Sensei Pete teaches that there are many lessons to be learned from the animal kingdom. Most students have heard him talk of monkey-catching techniques from South Asia long before they don a black gi. To catch a monkey, he says, one need only cut a narrow hole in the top of a coconut, affix the coconut to a tree, and place some shiny stone or metal inside the coconut. Monkeys like shiny things (humans do too), and a monkey can squeeze its hand into the coconut to grab hold of the shiny thing. But once the precious trinket is wrapped in their fist, they are trapped -- an empty hand can slip back out, but a clenched fist cannot. And so the trapper has their monkey.

This parable, like Aesop's own fables, is as simple to understand as it is instructive for the karate-ka.

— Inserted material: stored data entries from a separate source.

Rh(111)–monolayer ZrS2 interface by ML-r2SCAN+rVV10 with HSE06 band edges (remark: this method failed a lab check) → n-SBH 0.64 eV
YIr2 on BAs(001) by ML-r²SCAN → γ_int 0.66 J/m2
amorphous Fe69Te31 oxide by ML-r2SCAN+rVV10 (remark: a learned potential made the glass) → E-modulus 68 GPa
NiAl(110)/MgTiO3(10−14) stack by ML-r2SCAN+rVV10 with HSE06 band edges → n-SBH 1.00 eV
junction between In0.5625Ga0.4375As0.9375P0.0625 and In0.8125Al0.1875As0.875Sb0.125, pseudomorphic on AlSb(001) by ML-HSE06 + spin-orbit coupling (remark: this method failed a lab check) → CBO (In0.8125Al0.1875As0.875Sb0.125 relative to In0.5625Ga0.4375As0.9375P0.0625) 0.17 eV
perovskite CaSnO3(100) grown on tetragonal CuInSe2(110) by ML-r2SCAN+rVV10 with HSE06 band edges → VBO (CaSnO3 relative to CuInSe2) -2.85 eV
barium praseodymium copper germanide Ba3Pr3Cu4Ge4 [P4/mmm] by ML-r2SCAN+rVV10 → shear modulus μ 24.9 GPa
diamond(111) contacted by Hf5Sn3 by ML-r2SCAN with HSE06 band edges (remark: this method failed a lab check) → n-SBH 4.02 eV
ZrC(100)–monolayer ZrS3 interface by ML-r2SCAN+rVV10 with HSE06 band edges (remark: this method failed a lab check) → n-SBH 0.02 eV
a-Si24.7Sr15.8O48.2N11.3 by ML-r²SCAN (remark: a learned potential made the glass) → estimated bandgap with tail states 3.44 eV
LiMgTlZnO4 [I-42m] by ML-r²SCAN (remark: without LO-TO splitting) → highest Γ-point phonon frequency 580 1/cm
amorphous silicon-tellurium-selenium (15 at.% Si, 55 at.% Te and 30 at.% Se) by ML-r2SCAN with HSE06's shift (remark: a learned potential made the glass; this method failed a lab check) → estimated Tauc band gap 0.82 eV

To escape a wrist grab, a student learns to avoid the monkey's fate by stretching their hands wide, naturally spreading the bones and tendons around the wrist to make it larger and harder to hold -- and easier to break free.

One of Sensei Pete's more rarely told lessons from the world of mammals is that of the caged tiger. A man, confined in jail for a time, usually sits or lounges or sleeps. He rests. A tiger, in contrast, constantly stretches, flexing its terrible muscles and limbering its long legs for that singular moment when it might be unleashed upon its captor. The tiger is always ready.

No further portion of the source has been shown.